Extracted text
I can't recall it perfectly well, but I remember being
a bit in the role of guide and scout. We got there right
in the mid-morning of a busy workday. This was when
the garment district, in 1966 or '67, was still a really
active and functioning work district. There were
Spanish guys everywhere, pushing wheeled carts
of fashion and clothing and clothing samples and
fabrics, everywhere. Back then a lot of the operation 
involved small-scale fashion cutters and stitchers,
design houses, style protoypes and such. Pretty big
operation  -  it's all gone now and all there are left is 
an occasional small scene, but all the out-on-the-street
transport is over and the fabrics and styles in use now
are just mostly cheap knock-offs for all the discount and
to-the-trade stores there  -  all the street-vendors that you
see (the stores say 'to the trade only' or wholesale
only, or 'sold by the gross' - 144 pieces, I think). They
range now from cheap handbags to cheaper sunglasses
and trinkets. The whole city street-trade buys from here 
for the street-table sales. In a year or so after this visit
with Donald, after I'd moved into NYC, all this still
went on and a lot of the lofts in use, as they were no
longer IN use, began to be illegally occupied as artist
studios, jazz and music lofts, etc., with people actually
living in them and making homes. All against code. I'd
often find myself, at some late-night hour, entering a
17th, or a 30th street loft, for whatever. It was how people
lived, or at least the art and breakaway crowd. I loved it.

What is needed
Answer these from the garment district text.
1. At what point in the day did the group get there?
2. What were the carts loaded with?
3. Which two street numbers are given for the lofts the narrator would enter late at night?

Collected material
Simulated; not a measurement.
{"formula": "FeCl3", "space_group": "P312", "property": "dielectric response", "method": {"name": "r²SCAN+U+rVV10 (U = 2.5 eV on Fe) finite displacements for the vibrations and the Born charges, by forces and Berry phases, and HSE06 perturbation theory for the electronic permittivity, at 0 K, in its magnetic order", "program": "dft", "known_error": "In our tests of this method on magnetic insulators in which HSE06 gave a value, most of them with a U, the electronic permittivity was typically 5% from the measured one (12 crystals, whose mean errors reached 10%), and the static one typically 7% (15, many measured at room temperature, whose mean errors reached 21%), but no tested crystal was made of layers or chains."}, "notes": ["Perturbation theory here doesn't take r²SCAN with spin, so the electronic permittivity is HSE06's, on the same structure.", "The indices and the reflectance, at normal incidence, hold well below the gap and above the vibrations, and the polarisability is by Clausius and Mossotti's relation. A single permittivity is a mean over directions, and the single index and the reflectance follow from the mean electronic permittivity. The principal indices are listed lowest first, and the birefringence is their spread.", "Tensors have x along a and y in the plane of a and b, and a Born tensor is that of the atom at its site's listed position, with a row for each direction of the field. An element's sites are numbered in the structure's order.", "The listed frequencies are harmonic, at Γ and transverse, with each degenerate set given once. Stability away from Γ wasn't calculated.", "The static permittivity is for a cell that keeps its shape, so it leaves out any part from a piezoelectric strain.", "The remaining notes are on the crystal's structure and ground state.", "In our tests on five chlorides and bromides, the gap in r²SCAN with a U was up to 1.5 eV too narrow.", "r²SCAN+U+rVV10 can choose the wrong magnetic order, or give one to a crystal that really has none."], "caution": "Some of these results are doubtful; see the notes after them.", "values": {"static_permittivity": 8.34, "electronic_permittivity": 4.03, "ionic_permittivity": 4.3, "refractive_index": 2.01, "principal_refractive_indices": [1.815, 2.098, 2.098], "birefringence": 0.284, "reflectance_below_the_gap": 0.112, "electronic_polarisability_Å3_per_formula_unit": 11.1, "static_permittivity_tensor": [[10.6, 0, 0], [0, 10.6, 0], [0, 0, 3.79]], "electronic_permittivity_tensor": [[4.4, 0, 0], [0, 4.4, 0], [0, 0, 3.29]], "born_charges_e": [{"site": "Fe1", "mean": 3.18, "tensor": [[3.87, 0, 0], [0, 3.87, 0], [0, 0, 1.8]]}, {"site": "Fe2", "mean": 3.16, "tensor": [[3.85, 0, 0], [0, 3.85, 0], [0, 0, 1.79]]}, {"site": "Fe3", "mean": 3.19, "tensor": [[3.89, 0.01, 0], [-0.01, 3.89, 0], [0, 0, 1.81]]}, {"site": "Fe4", "mean": 3.18, "tensor": [[3.88, -0.01, 0], [0.01, 3.88, 0], [0, 0, 1.8]]}, {"site": "Cl1", "mean": -1.06, "tensor": [[-0.61, 0.01, 0.23], [0.01, -1.96, -0.01], [0.26, 0, -0.6]]}, {"site": "Cl2", "mean": -1.07, "tensor": [[-1.64, -0.59, -0.13], [-0.59, -0.96, 0.23], [-0.13, 0.24, -0.6]]}, {"site": "Cl3", "mean": -1.06, "tensor": [[-1.63, -0.58, -0.12], [-0.58, -0.94, 0.19], [-0.13, 0.22, -0.6]]}], "infrared_active_frequencies_cm-1": [20, 23, 50, 99, 102, 105, 106, 107, 114, 116, 140, 143, 144, 146, 172, 172, 172, 192, 192, 193, 215, 216, 217, 242, 245, 245, 251, 253, 281, 289, 309, 309, 310, 323, 346], "permittivity_that_each_adds": [0.0, 0.0, 0.0, 0.0, 0.0, 0.0, 0.0, 0.0, 0.0, 0.0, 0.63, 1.27, 0.0, 0.0, 0.0, 0.0, 0.0, 0.01, 0.0, 0.0, 0.0, 0.83, 0.02, 0.35, 1.01, 0.0, 0.0, 0.0, 0.0, 0.0, 0.0, 0.0, 0.0, 0.16, 0.0], "other_optical_frequencies_cm-1": [49, 106, 117, 144, 149, 252, 281, 285, 289, 290, 346], "highest_polar_longitudinal_frequency_cm-1": 346}, "structure": {"cell": {"a": 6.067, "c": 17.413}, "sites": [["Fe", "1a", 0, 0, 0], ["Fe", "1c", "1/3", "2/3", 0], ["Fe", "2g", 0, 0, 0.3324], ["Fe", "2i", "2/3", "1/3", 0.3326], ["Cl", "6l", 0.0219, 0.3336, 0.0785], ["Cl", "6l", 0.3331, 0.0199, 0.4107], ["Cl", "6l", 0.3337, 0.0225, 0.7462]], "relaxed_in": "r²SCAN+U+rVV10 (U = 2.5 eV on Fe)", "starting_structure": "a calculated one from the Open Quantum Materials Database"}, "ground_state": {"method": "r²SCAN+U+rVV10", "program": "dft", "energy_above_hull_meV_per_atom": 0, "magnetic_order": "antiferromagnetic"}, "notes_on_the_results": {"notes": ["Of the 4.30 that the ions add to the mean permittivity, 1.27 comes from the vibration at 143 cm⁻¹ (kinetic energy 73% Cl and 27% Fe), 1.01 from that at 245 cm⁻¹ (66% Cl and 34% Fe) and 0.83 from that at 216 cm⁻¹ (96% Cl). The lowest vibration that adds 0.1 or more is at 140 cm⁻¹ (75% Cl and 25% Fe), and adds 0.63. The polar vibrations' mean frequency, weighted by what each adds and taken over inverse squares, is 176 cm⁻¹.", "The lowest optical vibration's kinetic energy is 64% Cl and 36% Fe, and the highest one's 59% Fe and 41% Cl.", "The lowest vibration at Γ, at 20 cm⁻¹, is too near zero to tell whether the crystal would distort.", "For comparison, the crystal was relaxed again and calculated wholly in PBEsol, with a U of 3.5 eV on Fe, without dispersion forces. Its volume there is 7.7% larger. Its gap on the k-mesh is then 1.58 eV. That gives a mean electronic permittivity of 4.37 and a static one of 8.79, with the lowest vibration at 6 cm⁻¹. That relaxation, and any run in PBEsol with phonons or Berry phases, count in this record's times, but not in its values."]}, "run_times": {"this_property": ["r²SCAN+U+rVV10 finite-difference Γ-point phonons with their ground state (48 atoms, 25 k-points, spin-polarised): 32 min on 16 vCPUs (Intel Xeon).", "r²SCAN+U+rVV10 single point with Berry-phase polarisation, 25 runs (48 atoms, 50 k-points, spin-polarised): 51 s to 4.2 min each on 16 vCPUs, summing to 73 min.", "HSE06 single point (48 atoms, 9 k-points, spin-polarised): 3.1 min on 16 vCPUs (Intel Xeon).", "HSE06 DFPT permittivity and Born charges with their ground state (48 atoms, 9 k-points, further k-points of its own for the field's response, spin-polarised): 34 min on 32 vCPUs (AMD EPYC).", "PBEsol+U single point (48 atoms, 16 k-points, spin-polarised): 14 s on 16 vCPUs (Intel Xeon).", "PBEsol+U relaxation, 3 runs (48 atoms, spin-polarised): from 42 s (16 k-points, 2 steps) to 67 s (36 k-points, 2 steps) on 16 vCPUs (Intel Xeon), summing to 2.8 min.", "PBEsol+U single point with band energies, 2 runs (48 atoms, 36 k-points, spin-polarised): 43 s (bands at 14 k-points) and 1.7 min (bands at 27 k-points) on 16 vCPUs (Intel Xeon).", "PBEsol+U DFPT Γ-point phonons, permittivity and Born charges with their ground state (48 atoms, 25 k-points, further k-points of its own for the field's response, spin-polarised): 15 min on 16 vCPUs (Intel Xeon).", "Together these used 52 vCPU-hours."]}}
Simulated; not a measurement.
{"formula": "C22H24O6S2", "space_group": "P-1", "property": "refractive index and optical absorption", "method": {"name": "r²SCAN+rVV10 by independent particles, moved to HSE06's gap, without excitons, local fields, phonons or spin–orbit coupling", "program": "dft", "known_error": "In our tests on three crystals of molecules or rare-gas atoms the refractive index was 6 to 9% too high, partly because their relaxed cells are denser than the measured ones."}, "notes": ["Local fields, which are strong in a molecule or a molecular ion, would lower the index most along its bonds, and can halve the birefringence, though they hardly changed a carbonate's.", "The onsets rest on HSE06's gap, which is too narrow in such crystals, and leave out excitons, which lower a real edge and so take back much of that error, or reverse it. In our two tests, that gap lay 0.3 and 0.4 eV above the measured edge of absorption.", "Coordinates of k are in the reciprocal axes of the conventional cell.", "The remaining notes are on the crystal's structure and ground state.", "In a crystal of molecules, the gap in r²SCAN+rVV10 was typically 35 to 45% narrower than by G₀W₀ in our tests."], "structure": {"cell": {"a": 5.522, "b": 7.252, "c": 12.322, "alpha": 90.37, "beta": 93.38, "gamma": 100.49}, "sites": [["C", "2i", 0.0147, 0.2736, 0.1286], ["C", "2i", 0.0233, 0.688, 0.7632], ["C", "2i", 0.164, 0.4186, 0.3022], ["C", "2i", 0.171, 0.8286, 0.0459], ["C", "2i", 0.2467, 0.335, 0.0884], ["C", "2i", 0.2913, 0.8538, 0.4922], ["C", "2i", 0.325, 0.0101, 0.4114], ["C", "2i", 0.3689, 0.9323, 0.2998], ["C", "2i", 0.3938, 0.4879, 0.2622], ["C", "2i", 0.4111, 0.3925, 0.6658], ["C", "2i", 0.4328, 0.4416, 0.1554], ["H", "2i", 0.0354, 0.9101, 0.0714], ["H", "2i", 0.1304, 0.448, 0.3858], ["H", "2i", 0.1263, 0.6861, 0.0769], ["H", "2i", 0.1555, 0.0678, 0.4055], ["H", "2i", 0.2021, 0.7392, 0.732], ["H", "2i", 0.2166, 0.8188, 0.2746], ["H", "2i", 0.232, 0.435, 0.669], ["H", "2i", 0.2836, 0.2994, 0.0062], ["H", "2i", 0.355, 0.8943, 0.0773], ["H", "2i", 0.3719, 0.0462, 0.242], ["H", "2i", 0.3879, 0.5112, 0.8764], ["H", "2i", 0.4584, 0.4001, 0.5811], ["O", "2i", 0.1063, 0.7353, 0.4862], ["O", "2i", 0.1828, 0.8244, 0.9306], ["O", "2i", 0.4788, 0.8341, 0.5621], ["S", "2i", 0.3393, 0.1468, 0.7064]], "relaxed_in": "r²SCAN+rVV10", "starting_structure": "a measured one from the Crystallography Open Database"}, "values": {"refractive_index_at_long_wavelengths": 1.77, "electronic_permittivity": 3.13, "refractive_index_at_589_nm": 1.81, "refractive_index_at_589_nm_by_polarisation": {"at 29° from b": 1.65, "at 29° from c": 1.8, "at 47° from a": 1.95}, "birefringence_at_long_wavelengths": 0.269, "birefringence_at_589_nm": 0.305, "abbe_number": 28, "onset_of_direct_absorption_at_1_per_μm_eV": 4.49, "onset_above_band_gap_eV": 0.06, "onset_of_direct_absorption_at_10_per_μm_eV": 4.98, "direct_absorption_at_589_nm_per_μm": 0, "efficiency_of_an_ideal_solar_cell_0.5_μm_thick_by_direct_absorption_percent": 0.0}, "ground_state": {"method": "r²SCAN+rVV10", "program": "dft", "energy_above_hull_meV_per_atom": 199, "magnetic_order": "none"}, "notes_on_the_results": {"notes": ["Every transition is moved up by 0.90 eV, which makes the least direct gap 4.43 eV, as in HSE06. That is also its band gap.", "The transition across r²SCAN+rVV10's least direct gap, at the zone-boundary point k = (0.5, 0, −0.5), is forbidden or nearly so: its Kane energy 2|p|²/m is under 0.01 eV. The first transition at that point whose mean Kane energy is 1 eV or more lies 0.76 eV higher.", "Some polarisation reaches 1 per μm at 4.45 eV, and at 4.98 eV all of them do, a spread of 0.52 eV. The first polarisation lies at 30° from a and the last at 34° from b, 84° apart.", "Up to 11 eV, the mean ε₂, smoothed by 0.1 eV, has peaks of 4.0 at 5.4 eV and 2.3 at 6.4 eV."]}, "run_times": {"this_property": ["HSE06 single point with band energies (54 atoms, 16 k-points, bands at 4 k-points): 57 s on 16 vCPUs (Intel Xeon).", "r²SCAN+rVV10 single point with independent-particle optics (54 atoms, 40 k-points, 20-point k-mesh for the optics, 203 bands, k·p interpolation between the k-points): 62 s on 16 vCPUs (Intel Xeon).", "r²SCAN+rVV10 single point with independent-particle optics (54 atoms, 40 k-points, 1 k-point for the optics, 79 empty bands): 32 s on 16 vCPUs (Intel Xeon).", "Together these used 40 vCPU-minutes."]}}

The completed task
1. Mid-morning, on a busy workday.
2. Fashion and clothing, clothing samples and fabrics.
3. 17th and 30th.